Associate director of academic planning helps make assessment process more meaningful

Gordon
Leslie Gordon

Leslie Gordon practices what she preaches in the Office of Academic Planning.

The associate director for assessment has taken her own advice for evaluating assessment practices and has used them to retool the classes she teaches in Spanish linguistics.

“It made me look at my course development in a new way,” Gordon said. “I’m my own guinea pig, and I can personally attest to it.”

Gordon wants to help professors and administrators at UGA think of assessment as a tool instead of a reporting burden, which is why she encourages them to study their practices before an official program review is conducted.

“I try to take departments, colleges and individuals beyond the perceived burden of assessment,” Gordon said. “It becomes a tool for teaching as opposed to just paperwork.”

Gordon describes sound assessment practice as similar to any scholarly endeavor: It starts with a question. The evaluation begins by asking what a professor wants his or her students to learn and selecting the measures to show if they are in fact learning that material. After information is gathered and patterns are identified, that evidence is used to improve processes.

“I try to make the process more logical, more useful, more meaningful,” Gordon said.

While professors sometimes have a perception that the assessment process is intended to find out what they are doing wrong, Gordon stresses that it is not designed to punish or discourage, and that evaluations of assessment practices are not tied to salary or individual performance
assessments.

The evaluation is led entirely by faculty, she added, describing her role as a facilitator and educator of best practices.

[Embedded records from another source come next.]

Relaxed structures: P-6m2 InSe(0001) on Fd-3m Si(110)

6 cells of InSe(0001) on 4 of Si(110), with [1-210] along [1-10]; the film is strained by +3.9% and −4.6% in the plane and +0.3% along its normal. The learned potential PET-MAD placed the film on the substrate, for up to three pairs of terminations. DFT then relaxed up to 6 Å on each side of the interface, with the rest of the substrate held and the rest of the film rigid, and the same atoms of each slab alone.

The interface (8 H, 48 In, 48 Se and 96 Si atoms), relaxed in r2SCAN+rVV10:
200
Lattice="3.8403 0 0 0 21.724 0 0 0 69.12" pbc="T T F"
H 0.008 2.223 7.113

Gordon recently began teaching a yearlong course on the subject, and she also is available to meet with departments or individuals, schedule a series of workshops or consult in other contexts.

“My role is to help faculty evaluate their assessment processes better, so assessments aren’t burdensome and uncover more clearly what the students are learning and what they aren’t learning,” Gordon said. “It’s not about finding out how good or bad a teacher you are but whether the curriculum and program help students learn what you believe they should-and knowing whether you are improving.”